A PARTICIPANT: (Inaudible.)
SECRETARY POWELL: Let me see the rest of this. (Laughter.)
The most important thing to do is to end the conflict between Israel and the Palestinians. A new government is now coming into Israel as a result of Prime Minister Sharon's win. I spoke to the Prime Minister day before yesterday. He's hard at work now forming his government.
And I hope that when this government is formed we can then get the political season behind us, and using the roadmap and other tools that we have, see if we can start to develop some level of trust between the two sides again, and see if we can impress upon the Palestinian leadership, the Palestinian people, that this is the time to end the terror, end the violence. They will never have a state as long as they are using violence as the means to get that state. Terrorism is not the way to get a state that will live side by side in peace with another state.
On the Israeli side, the Prime Minister and I have had many discussions over the past two years about the sacrifices and the things that Israel will have to do to move toward a settlement. President Bush is prepared to engage even more deeply than he has over these past two years, and he has been engaged deeply over the past two years, as have I and all of my colleagues.
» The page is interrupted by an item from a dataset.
["O", 0.1999, 0.6318, 0.6705], ["O", 0.6291, 0.6345, 0.9892], ["Ga", 0.4855, 0.2621, 0.5657], ["Ga", 0.8992, 0.4859, 0.7531], ["Ga", 0.8305, 0.7589, 0.8662], ["O", 0.5405, 0.4656, 0.8475], ["O", 0.7441, 0.0351, 0.9571], ["O", 0.648, 0.8079, 0.6745]]}, "definitions": "The barrier for holes is the channel's valence edge less the insulator's, and that for electrons is the insulator's conduction edge less the channel's. By our own rule, the glass's valence edge passes over one filled level for every 20 anions, which in oxides usually puts it 0.2 to 0.7 eV under the highest, and with nitrogen can put it further. Its conduction edge passes over up to as many empty levels that are spread over fewer than ten atoms.", "notes_on_the_results": {"why_null": "Most of this design's stacks have no gap, so charge can cross their interfaces and pin the line-up. The mean barriers are left null, as are those of each stack with no gap."}, "run_times": ["r²SCAN and HSE06 on the channel's crystal in our DFT code (8 atoms): 26 s on 16 vCPUs (Intel Xeon).", "melt, quench and vibrations of the glass with PET-MAD, 6 runs (125 atoms): 3,439 to 6,053 s each on 4 vCPUs (AMD EPYC).", "r²SCAN relaxation of the glass in our DFT code, 6 runs (125 atoms): 181 to 2,548 s each on 16 vCPUs (AMD EPYC, Intel Xeon).", "levels of the glass in our DFT code, once with HSE06 and twice with dielectric-dependent PBE0, 6 runs (125 atoms): 420 to 865 s each on 16 vCPUs (AMD EPYC, Intel Xeon).", "melt and quench of the insulator on the channel with PET-MAD, 10 runs (241 atoms): 1,138 to 1,603 s each on 16 vCPUs (AMD EPYC).", "r²SCAN relaxation of the stack in our DFT code, 10 runs (241 atoms): 120 to 418 s each on 16 vCPUs (AMD EPYC, Intel Xeon)."]}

But there are other, more fundamental problems that will have to be dealt with in the Middle East which is the essence of the question. And we have been in candid conversations with our Arab friends about the need to begin examining your institutions. Can you truly keep women from getting the education they need and from becoming a part of a vibrant society?
Is there a need for greater tolerance? Is there a need to look at your educational systems to see whether or not you are educating your children in a way that will make them contributing members of your economy and your society in the years ahead?
And it is presumptuous for us to go to any Arab state and say, "You ought to look like America with our Jeffersonian system of democracy. They have been states for far longer than we have. But I believe strongly, and we say this to them, that in the 21st century, it is time to take a look at where you are heading as a state and begin to adapt your institutions in a way that will provide a brighter future for your young people.
Some of them have started to move in that direction. Others are still examining what they might do. We have launched a number of programs to help. The Middle East Partnership Initiative, which I launched not too long ago, will help in their schools, will help in exchange programs, will help in teaching their teachers other ways to educate youngsters for the 21st century.
So I think those are the sorts of things we have to be working on. But first and foremost, we have to put our utmost attention to finding a solution of the crisis between Israel and the Palestinians.
Thank you all very, very much. Enjoy the rest of your conference.